2021-07-20 Thread Jiefei Wang
Thanks for your explanation. This makes a lot of sense! SIGINT
handling is a blind spot to me, this introduction looks perfect!

Best,
Jiefei

On Tue, Jul 20, 2021 at 4:31 PM Tomas Kalibera  wrote:
>
> Hi Jiefei,
>
> when you run the cluster "automatically" in your terminal and pres
> Ctrl-C in Unix, both the master and the worker processes get the SIGINT
> signal, because they belong to the same foreground process group. So you
> are directly interrupting also the worker process.
>
> When you run the cluster "manually", that is the master in one terminal
> window and the worker in another, they are in different process groups
> and if you pres Ctrl-C in the terminal running the master, only the
> master will receive SIGINT signal, not the worker.
>
> If you wanted to read the sources more, look for SIGINT handling in R,
> the onintrEx() function, etc. A good source on signal handling is e.g.
> http://www.linusakesson.net/programming/tty/
>
> Best
> Tomas
>
> On 7/20/21 9:55 AM, Jiefei Wang wrote:
> > Hi all,
> >
> > I just notice this interesting problem a few days before, but I cannot
> > find an answer for it. Say if you have a long-running job in a cluster
> > made by the parallel package and you decide to stop the execution by
> > pressing ctr + c in the terminal or the stop button in Rstudio for
> > some reason. After the interrupt, is the cluster still valid or not?
> > Below is a simple example code
> >
> > library(parallel)
> > cl <- makeCluster(1)
> > ## run and interrupt it
> > parLapply(cl, 1, function(i){Sys.sleep(10);Sys.getpid()})
> > ## run another apply function to check the cluster status
> > parLapply(cl, 1, function(i)i)
> >
> >  From my test result, the answer is yes. The worker is interrupted
> > immediately and the cluster is ready for the next command, but when I
> > create the worker manually, things seem different.
> >
> > library(parallel)
> > cl <- makeCluster(1, manual = TRUE)
> > ## run and interrupt it
> > parLapply(cl, 1, function(i){Sys.sleep(10);Sys.getpid()})
> > ## run another apply function to check the cluster status
> > parLapply(cl, 1, function(i)i)
> >
> > It seems like the worker does not know the manager has been
> > interrupted and still runs the current task. I have to wait for 10
> > seconds before I can get the result from the last line of the code and
> > the return value is the PID from the first apply function.
> >
> > Both cases are reasonable, but it is surprising to see them at the
> > same time. I start to wonder how the user interrupt is handled, so I
> > looked at the code in the parallel package. However, it looks like
> > there is no related code, there is no try-catch statement in the
> > manager's code to handle the user interrupt, but the worker just
> > magically knows it should stop the current execution.
> >
> > I can see this behavior in both Win and Ubuntu. It is kind of beyond
> > my knowledge, so I wonder if anyone can help me with it. Does the
> > cluster support the user interrupt? Why the above code works or not
> > works? Many thanks!
> >
> > Best,
> > Jiefei
> >
> > __
> > R-devel@r-project.org mailing list
> > https://stat.ethz.ch/mailman/listinfo/r-devel

__
R-devel@r-project.org mailing list
https://stat.ethz.ch/mailman/listinfo/r-devel


Re: [Rd] User interrupts parallel excution. Why it works or why not?

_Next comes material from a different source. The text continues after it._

Calculated properties

Cu4CrSe4 (No. 121), substitutional W on the Cr site, site fraction 1/4 | PET-OMat-S (machine-learned potential) | substitutional energy: 1.17 eV
Bi2Sb4Te9 (P3m1), Pb substituting for Sb (site 2 of 4), 1 in 12 | rVV10 | substitutional energy: -0.18 eV
Mg2Ag2In (P4/mbm), Zn substituting for In, 1 in 6 | PET-OMAD-S (machine-learned potential) | substitutional energy: 0.46 eV
gamma′-Pt3Al, substitutional Cr on the Al site, site fraction 1/8 | r2SCAN meta-GGA | substitutional energy: 1.76 eV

2021-07-20 Thread Tomas Kalibera

Hi Jiefei,

when you run the cluster "automatically" in your terminal and pres 
Ctrl-C in Unix, both the master and the worker processes get the SIGINT 
signal, because they belong to the same foreground process group. So you 
are directly interrupting also the worker process.


When you run the cluster "manually", that is the master in one terminal 
window and the worker in another, they are in different process groups 
and if you pres Ctrl-C in the terminal running the master, only the 
master will receive SIGINT signal, not the worker.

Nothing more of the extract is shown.